Problem 1>
Using the blog post about a basketball game, answer these short questions.
(a) What color does the writer's son call the yellow of the mascot?
(b) How many minutes are left according to the lady selling tickets?
(c) What is the score at the final buzzer?
Problem 2>
Decide whether each statement agrees with the blog post about a basketball game. Reply yes or no to each and quote the words that settle it.
(a) The gym is colder than the hallway.
(b) The opponent won the state championship last year.
(c) The writer's team gets the tipoff in overtime.
Problem 3>
From the blog post about a basketball game, list every thing that parents are said to be doing in the sentence that begins "Parents driving kids".

Excerpted text>
================

Tag Archives: coaches

Play the game.

Blacksburg-BruinsThe floor is shiny blonde hardwood, with the high school’s mascot painted in royal blue and daffodil yellow — my son calls it gold but it’s daffodil yellow to me — the bleachers are also blue, but not quite the same hue. They’re more of a little-kid-swimming-pool blue. The basketball players’ shoes squeak loudly, not as piercing as the refs’ whistles but on the same high-pitched wavelength.

I’ve arrived late to this first home game, having left my writing group early to speed across our small community on a chilly night, my headlights sparking light from the reflective dividers on the four-lane bypass.  The lady selling tickets at the folding table nods me in. “There’s only two minutes left,” she says, counting the ones into a neat stack, orienting all the bills so that George Washington’s head faces to her left.

The gym is warm compared to the hallway; the court’s boundary line is painted only six feet from the doorway and I take the first seat I can, courtside, near a handful of fellow Bruin parents. The young men are pounding down the floor to the basket, sweat-slicked and panting. The opposing team fouls one of our guys and they both crash to the floor.

I twist my neck to sneak a peek at the score. Our team has lost every game this season save a final consolation game at a tournament. Usually the losses are by 20+ points. I’ll learn after the game that tonight’s opponent won the state championship last year, but I don’t yet know this. All I know is that they have a young man on their team who looks to be at least twelve inches taller than our tallest player. Holy cow! He’s HUGE! We must be lagging.

But the board’s chunky digits read HOME 43, VISITOR 40. Wow. We get a couple more points with the free throws; the other team lollops down the court and scores a three. I’m no sportswriter so long story short: at the final buzzer, the game is tied, 47-47. Overtime.

The tall youth from the other team gets the tipoff, passes it to a teammate. And then the teammate … dribbles. And dribbles. And dribbles.

Dribble is a good word for this team’s strategy of running down the clock. The second definition of dribble in my “very large dictionary” is “to slaver, as a child or an idiot; to drivel.” Definition #3: “To pass one’s time in a trivial fashion.”

Here we have a court full of passion, young men running themselves to their limits, learning how to be an effective team. We have coaches trying strategies, imagining plays, encouraging and demanding in turn. Parents driving kids to practice, bolstering morale, challenging their kids’ assumptions, supporting them. Everyone is putting in overtime in one sense or another.

And the other team stands there. Dribbling. Per the coach’s direction, I’m sure.

================

Data>

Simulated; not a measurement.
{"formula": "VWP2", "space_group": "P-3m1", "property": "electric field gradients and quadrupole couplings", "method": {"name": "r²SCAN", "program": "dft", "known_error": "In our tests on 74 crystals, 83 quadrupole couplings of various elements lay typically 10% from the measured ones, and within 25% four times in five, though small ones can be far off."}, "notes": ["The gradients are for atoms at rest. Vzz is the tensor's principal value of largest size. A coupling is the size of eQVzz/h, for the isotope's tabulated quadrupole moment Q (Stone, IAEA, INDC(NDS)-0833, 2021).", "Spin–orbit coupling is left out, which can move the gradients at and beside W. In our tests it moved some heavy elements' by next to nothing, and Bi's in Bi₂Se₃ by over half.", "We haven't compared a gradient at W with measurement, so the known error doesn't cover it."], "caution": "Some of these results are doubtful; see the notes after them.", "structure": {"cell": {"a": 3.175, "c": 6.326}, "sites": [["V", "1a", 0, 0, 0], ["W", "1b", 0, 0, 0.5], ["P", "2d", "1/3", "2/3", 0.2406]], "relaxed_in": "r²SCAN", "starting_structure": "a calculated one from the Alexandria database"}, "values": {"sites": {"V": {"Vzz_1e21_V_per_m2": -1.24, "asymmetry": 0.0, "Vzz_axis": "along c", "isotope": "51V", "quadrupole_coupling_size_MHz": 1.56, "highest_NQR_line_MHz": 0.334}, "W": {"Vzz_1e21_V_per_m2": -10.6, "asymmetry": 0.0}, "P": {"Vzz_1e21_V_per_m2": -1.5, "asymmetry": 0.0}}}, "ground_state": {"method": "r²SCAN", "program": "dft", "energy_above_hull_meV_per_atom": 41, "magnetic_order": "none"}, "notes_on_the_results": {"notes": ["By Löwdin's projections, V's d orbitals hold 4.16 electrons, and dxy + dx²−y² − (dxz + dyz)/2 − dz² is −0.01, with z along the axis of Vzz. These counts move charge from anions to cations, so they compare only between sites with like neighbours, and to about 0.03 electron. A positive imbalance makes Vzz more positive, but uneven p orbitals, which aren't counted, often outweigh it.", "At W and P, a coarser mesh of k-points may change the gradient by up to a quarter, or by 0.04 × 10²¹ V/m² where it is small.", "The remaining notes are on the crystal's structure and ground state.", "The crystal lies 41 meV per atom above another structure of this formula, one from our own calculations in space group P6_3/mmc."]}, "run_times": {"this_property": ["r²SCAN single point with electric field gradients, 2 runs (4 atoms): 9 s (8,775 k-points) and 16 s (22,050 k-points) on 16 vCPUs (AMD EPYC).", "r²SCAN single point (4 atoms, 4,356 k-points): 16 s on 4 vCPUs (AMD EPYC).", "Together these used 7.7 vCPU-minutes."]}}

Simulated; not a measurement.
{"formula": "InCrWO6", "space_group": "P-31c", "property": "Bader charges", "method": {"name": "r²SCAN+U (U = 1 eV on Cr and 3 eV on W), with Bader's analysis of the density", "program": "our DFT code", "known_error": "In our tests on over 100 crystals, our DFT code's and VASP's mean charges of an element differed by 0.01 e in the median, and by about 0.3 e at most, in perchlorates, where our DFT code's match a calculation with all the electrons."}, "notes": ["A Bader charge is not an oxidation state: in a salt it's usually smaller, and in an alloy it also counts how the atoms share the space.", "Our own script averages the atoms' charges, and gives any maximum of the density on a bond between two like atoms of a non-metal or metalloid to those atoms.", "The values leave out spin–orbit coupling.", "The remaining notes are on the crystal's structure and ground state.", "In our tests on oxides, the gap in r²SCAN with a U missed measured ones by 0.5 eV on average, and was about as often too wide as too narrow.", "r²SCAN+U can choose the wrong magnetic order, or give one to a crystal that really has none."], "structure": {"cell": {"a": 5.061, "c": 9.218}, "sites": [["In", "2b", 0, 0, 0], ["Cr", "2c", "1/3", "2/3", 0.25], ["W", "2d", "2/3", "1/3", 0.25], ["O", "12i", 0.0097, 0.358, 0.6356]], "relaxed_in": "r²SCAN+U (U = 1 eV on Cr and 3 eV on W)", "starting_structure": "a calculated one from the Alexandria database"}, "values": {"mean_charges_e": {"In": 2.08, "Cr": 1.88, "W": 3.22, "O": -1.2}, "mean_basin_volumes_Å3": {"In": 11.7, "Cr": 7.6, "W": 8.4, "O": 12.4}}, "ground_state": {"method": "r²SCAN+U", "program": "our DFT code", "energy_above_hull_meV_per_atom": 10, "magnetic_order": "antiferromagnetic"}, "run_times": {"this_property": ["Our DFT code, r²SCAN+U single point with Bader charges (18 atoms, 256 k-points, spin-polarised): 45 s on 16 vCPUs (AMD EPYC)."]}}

================

Task solution 1>
(a) Gold
(b) Two
(c) 47-47

Task solution 2>
(a) No: "The gym is warm compared to the hallway"
(b) Yes: "tonight’s opponent won the state championship last year"
(c) No: "The tall youth from the other team gets the tipoff"

Task solution 3>
- Driving kids to practice
- Bolstering morale
- Challenging their kids’ assumptions
- Supporting them